GBP/USD remains on the back foot while reversing the previous day’s corrective bounce, taking offers near 1.0630 during early Wednesday morning in Europe. In doing so, the Cable pair respects the US dollar’s latest run-up amid the rush for risk safety, as well as downbeat economic prospects for the UK.
Recently, White House economic adviser Brian Deese said, per Reuters, that he was not surprised by the negative reaction of financial markets to Britain's fiscal plans and tax cuts, underscoring the need to maintain "fiscal prudence, fiscal discipline." Earlier in the day, International Monetary Fund (IMF) openly criticized Britain's new economic strategy on Tuesday, following another slide in bond markets that forced the Bank of England (BOE) to promise a "significant" response to stabilize the economy, reported Reuters.

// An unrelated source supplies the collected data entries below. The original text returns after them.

Computed values

formula  space group  functional  DOS within ~0.4 eV of EF [states/eV per atom]
Hf2Al3C4  P63/mmc  r2SCAN+SOC  0.095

{"compound": "α-Al2O3", "space_group": "R-3c", "system": "Br on O's site, net spin 0 μB at charge +1 and 1 μB at charge 0", "method": "HISS", "remark": "one charge is never the lowest (negative U); such values missed their lab check", "E(q = +1, Req of q = 0) − E(q = +1, Req of q = +1) [eV]": 3.30}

Computed values

Calculations on Al2InF9 in No. 164 with PBEsol (remark: doubtful: the cell and its end members may not have kept one structure) yield an energy of mixing from AlF3 and InF3 in the Pm-3m structure of 18.39 meV/atom.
Simulation summary

## FeTe, sheet
PBE results
lowest q = 0 optical phonon frequency ν$_{opt}$ (minus sign if imaginary): 85.51 cm⁻¹

## Pb$_{2}$OF$_{2}$ (Cmmm)
PBEsol results
calculated smallest direct gap: 1.516 eV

Computed values

Q: What does r2SCAN give for AuNSc3 (No. 74)?
A: The elastic stiffness constant C44 is 70.6 GPa, the elastic stiffness constant C55 is 38.2 GPa and the elastic stiffness constant C66 is 76.8 GPa.

Task: estimate the r2SCAN result for CoRhY3 (No. 11).
Answer: elastic stiffness constant C44 26.6 GPa, elastic stiffness constant C55 21.8 GPa, elastic stiffness constant C66 30.3 GPa, elastic stiffness constant C15 -2.8 GPa, elastic stiffness constant C25 1.7 GPa and elastic stiffness constant C35 -3.7 GPa

Q: What does r2SCAN give for Ca2GaNbO6 (No. 12)?
A: The elastic stiffness constant C11 is 309 GPa, the elastic stiffness constant C12 is 104 GPa, the elastic stiffness constant C13 is 132 GPa, the elastic stiffness constant C22 is 312 GPa, the elastic stiffness constant C23 is 117 GPa and the elastic stiffness constant C33 is 332 GPa.

Q: What does r2SCAN give for Ag2AlZr (No. 225)?
A: The elastic stiffness constant C11 is 134 GPa, the elastic stiffness constant C12 is 120 GPa and the elastic stiffness constant C44 is 59.2 GPa.

Task: estimate the r2SCAN result for RuRhGaGe (F-43m).
Answer: elastic stiffness constant C11 363 GPa, elastic stiffness constant C12 146 GPa and elastic stiffness constant C44 51.5 GPa

Task: estimate the r2SCAN result for Hf3O3N2 (Cm).
Answer: elastic stiffness constant C46 -0.4 GPa

Q: What does r2SCAN give for H4KLiN2O6S2 (No. 4)?
A: The elastic stiffness constant C11 is 38.5 GPa, the elastic stiffness constant C12 is 16.8 GPa, the elastic stiffness constant C13 is 14.8 GPa, the elastic stiffness constant C22 is 46.6 GPa, the elastic stiffness constant C23 is 18.6 GPa and the elastic stiffness constant C33 is 38.6 GPa.

Task: estimate the r2SCAN result for Ga2Ti3Zn4 (No. 12).
Answer: elastic stiffness constant C46 3.0 GPa

Q: What does r2SCAN give for NdCo4B (P6/mmm)?
A: The elastic stiffness constant C11 is 243 GPa, the elastic stiffness constant C12 is 115 GPa, the elastic stiffness constant C13 is 101 GPa, the elastic stiffness constant C33 is 291 GPa and the elastic stiffness constant C44 is 71.9 GPa.

Q: What does r2SCAN+U give for Tutton salt Cs2Mn(SeO4)2·6H2O?
A: The elastic stiffness constant C11 is 34.7 GPa, the elastic stiffness constant C12 is 17.3 GPa, the elastic stiffness constant C13 is 20.4 GPa, the elastic stiffness constant C22 is 38.0 GPa, the elastic stiffness constant C23 is 14.4 GPa and the elastic stiffness constant C33 is 36.7 GPa.

Task: estimate the r2SCAN result for GaGeNb4 (No. 124).
Answer: elastic stiffness constant C11 295 GPa, elastic stiffness constant C12 118 GPa, elastic stiffness constant C13 141 GPa, elastic stiffness constant C33 265 GPa, elastic stiffness constant C44 124 GPa and elastic stiffness constant C66 112 GPa

Task: estimate the r2SCAN result for Y3Zn11 (No. 71).
Answer: elastic stiffness constant C11 164 GPa, elastic stiffness constant C12 76.9 GPa, elastic stiffness constant C13 24.8 GPa, elastic stiffness constant C22 99.4 GPa, elastic stiffness constant C23 71.7 GPa and elastic stiffness constant C33 154 GPa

| compound | symmetry | functional | result |
|---|---|---|---|
| tetragonal BaScBi | No. 139 | r2SCAN+rVV10 | sizes of spin moments (with spin-orbit coupling, Sc) 0.53 μB; net spin moment (with spin-orbit coupling) 0.95 μB per formula unit |
| Ba6BiSe2Br3 | C2/m | r2SCAN+rVV10 | field gradient Vzz (Bi) 7.36 ×10²¹ V/m²; field gradient's asymmetry (Bi) 0.07; quadrupole coupling size (Bi) 75.1 MHz; highest NQR line (Bi) 12.5 MHz; field gradient Vzz (Se) 2.72 ×10²¹ V/m²; field gradient's asymmetry (Se) 0.06 |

Simulation summary

compound	space group	system	functional	remark	result	lab value
tetragonal HfTiZr2O8	P-42m	-	PBEsol0	-	calculated band-gap energy 5.71 eV	-
fluorite-type Al2Cu	Fm-3m	(110) surface plane, 8.1 Å thin film	DFT-PBEsol	-	mean distance to the closest neighbouring atom 2.485 Å; slab thickness d between the centres of the outermost atoms 6.150 Å; shortest interatomic distance 2.479 Å	-
ZnSe	-	(110) film, about 10 Å thick, with S for the outermost Se	DFT-PBEsol	-	VBM depth below vacuum 5.75 eV	-
monoclinic WMoTe4	C2/m	-	DFT (r2SCAN)	doubtful: it includes the strain energy of another functional's geometry	formation energy -0.21 eV per atom	-
BaTiO3	Pm	neutral Ba vacancy, 30-atom cell	DFT (r2SCAN)	doubtful	net spin magnetization integrated over the cell 2 μB	-
bcc Nb	-	point defect Zr_Nb, 1-in-32 replacement	DFT (LDA)	-	substitutional energy 0.30 eV	-
ferroelectric NaNO2	-	-	hybrid DFT (HSE06)	-	calculated band-gap energy 4.44 eV	optical gap 3.14 eV (293.15 K, optical absorption edge)
monoclinic Hf5C2N3	C2/m	point defect O_N (site 2 of 2), 1-in-9 replacement	DFT-PBEsol	-	DOS within ~0.4 eV of E_F 0.238 states/eV per atom	-
rhombohedral VTiCN	R3m	-	DFT-PBEsol	-	DOS within ~0.4 eV of E_F 0.422 states/eV per atom	-
tetragonal CoPtAl2	P4/mmm	(110) surface plane, 8.5 Å thin film	DFT-PBE	-	work function Φ 4.86 eV	-
orthorhombic CuGaS2	Pmn2_1	(100) surface plane, 5.7 Å thin film	PW91	-	VBM depth below vacuum 5.43 eV	-
orthorhombic W3Mo2	Fmmm	-	PET-OMAD-S (machine-learned potential)	-	volume 15.6 A^3/atom	-
trigonal GeSi4C4Sn	P3m1	point defect V_C^0 (site 1 of 4), 30-atom supercell, elemental reference states	DFT (r2SCAN)	doubtful: a reported test of magnetic order or of stability may not show what is said of it	formation energy -1.33 eV	-
monoclinic HfZr2TiSe8	P2/m	nanosheet, 1L nanosheet	r²SCAN+rVV10	-	conduction band minimum below the vacuum level 5.36 eV	-
β-InSe	P63/mmc	neutral In vacancy, 32-atom cell, In-rich	DFT-PBE	doubtful: it includes the strain energy of another functional's geometry	formation energy 2.24 eV	-
hexagonal ReFe3	P6_3/mmc	(10-10) surface plane, 8.7 Å thin film	DFT (r2SCAN)	doubtful	surface energy σ 3.66 J/m²	-
WCrS2Se2	P3m1	neutral W-on-Cr antisite, 24-atom cell, from the pure elements	PBE+D3(BJ)	-	formation energy -0.28 eV	-
hexagonal BeF2	P6_222	-	DFT-PBEsol	-	volume 12.3 A^3/atom	volume 12.43 Å³/atom (diffraction)
TiGeSb	-	(100) film, about 7 Å thick, with Lu for the outermost Sb	DFT-PBE	-	net magnetic moment μ 0.13 μB per atom	-
tetragonal MoGaAs	I4mm	-	DFT-PBEsol	-	DOS within ~0.2 eV of E_F 0.223 states/eV per atom; ⟨v_F⟩ 3.615 10⁵ m/s	-
monoclinic GaAl2As2Sb	Cm	-	DFT-PBE	-	longitudinal wave velocity of the polycrystalline aggregate 4.993 km s⁻¹; shear sound speed (polycrystalline) 2.885 km s⁻¹; θ_D from the mean sound velocity 323.0 K	-
WB	C2/c	-	DFT (r2SCAN)	-	a-axis lattice constant 4.425 Å; lattice constant b 4.425 Å; c lattice constant 8.731 Å	-
rhombohedral PtNiCuAl3	R3m	point defect Ge_Ni, 1-in-4 replacement	r²SCAN+rVV10	-	substitutional energy -0.84 eV	-
bcc Fe	Im-3m	(111) surface, 12.2 Å film	DFT-PBE	-	surface energy σ 2.76 J/m²	Fe (δ, Im-3m): mean surface energy 2.08 J/m² (at the melting point)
crystal & space group & method & remark & calculated bandgap energy [eV] & measured \\
\hline
Ti2CrAl intermetallic & P4/mmm & DFT-r2SCAN & - & 0.00 & - \\
Nb3Al2C (niobium aluminum carbide) & P4132 & DFT-r2SCAN & - & 0.00 & - \\
Na3Al(PO4)2 & C2/m & DFT-HSE06 & - & 6.73 & - \\
Fr2NaIrF6 (francium sodium iridium fluoride) & Fm-3m & DFT-r2SCAN & - & 2.81 & - \\
Li2MnP2O7 & P21/c & DFT-HSE06 & - & 5.75 & - \\
Pt3Ge2Si2 & C2/m & DFT-HSE06 & - & 0.00 & - \\
FeTeBr7 & P1 & DFT-HSE06 & - & 2.73 & - \\
Na2Tl3OsO6 (sodium thallium osmium oxide) & C2/m & DFT-HSE06 & - & 0.07 & - \\
Cs2TcF6 (cesium technetium fluoride) & P-3m1 & DFT-HSE06 & - & 4.49 & - \\
TlCoCl3 (thallium cobalt chloride) & P63/mmc & DFT-HSE06 & - & 4.22 & - \\
K2MgHf2Se6 (potassium magnesium hafnium selenide) & C2/m & DFT-HSE06 & - & 2.12 & - \\
ZnNiPdF6 (zinc nickel palladium fluoride) & P-31c & DFT-HSE06 & - & 3.69 & - \\
C28H20N2 & P-1 & DFT-HSE06 & - & 2.24 & - \\
AuYSrTeSe2 & Cmcm & r2SCAN+rVV10 & - & 1.17 & - \\
hcp In & P63/mmc & DFT-r2SCAN & - & 0.00 & In (I4/mmm): band gap 0 eV (a metal, no gap) \\
Rb2MnVS4 (rubidium manganese vanadium sulfide) & Fddd & DFT-HSE06 & - & 1.82 & - \\
CuAg3Sb3Se8 & R-3m & DFT-HSE06 & - & 0.00 & - \\
Sc4Pd2AgZn intermetallic & R-3m & DFT-r2SCAN & - & 0.00 & - \\
Cs5NiAs2 (cesium nickel arsenide) & Cmcm & r2SCAN+rVV10 & - & 0.00 & - \\
SrAu5Al intermetallic & I-4m2 & DFT-HSE06 & - & 0.00 & - \\
GaTlTeO6 & P-31c & DFT-HSE06 & - & 2.12 & - \\
9R-MnBaO3 & - & DFT-HSE06 & - & 3.56 & - \\
K4AcNp3O12 (potassium actinium neptunium oxide) & Im-3m & DFT-HSE06 & - & 2.77 & - \\
NaDyCu2F8 (sodium dysprosium copper fluoride) & I422 & DFT-HSE06 & 4f levels left out & 5.61 & - \\
Ba6Pd2N (barium palladium nitride) & P21/c & DFT-r2SCAN & - & 0.00 & - \\
Y2PdN2 (yttrium palladium nitride) & I4/mmm & DFT-HSE06 & - & 0.00 & - \\
LiPdH (lithium palladium hydride) & P4/mmm & DFT-HSE06 & - & 0.00 & - \\
ScRuPtGa intermetallic & F-43m & DFT-HSE06 & - & 0.00 & - \\
MoRb2As2O9 & P-1 & DFT-HSE06 & - & 4.33 & - \\
Hg3ZnSe4 & I-42m & DFT-HSE06 & - & 0.39 & - \\
C18H33N3O5 & P1 & DFT-HSE06 & - & 6.25 & - \\
NaScBr3 (sodium scandium bromide) & P-1 & DFT-HSE06 & - & 1.15 & - \\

It should be noted that the fears emanating from the Eurozone’s energy crisis and China’s dismal efforts to defend the yuan seemed to have recently propelled the US Treasury yields and the US dollar. That said, the US Dollar Index (DXY) renews the 20-year high near 114.70 while the US 10-year Treasury yields jump to 4.0% for the first time since 2010.
The quote managed to rebound the previous day as British Finance Minister Kwasi Kwarteng mentioned that they will have a credible plan to reduce debt-to-GDP. On the same line could be the mixed Fedspeak and increasing odds of the Bank of England’s (BOE) heavy rate hike.
Looking forward, Deputy Governor for Financial Stability of the Bank of England, Sir Jon Cunliffe, is up for a speech and will be watched closely for clues about the BOE’s next move, amid chatters over a 1.0% rate hike. Further, Fed Chairman Jerome Powell will also speak and can entertain the GBP/USD traders.
A sustained downtrend below the 5.5-year-old support line, now resistance around 1.0970, keeps the GBP/USD pair hopeful of a fresh all-time low, currently around 1.0340.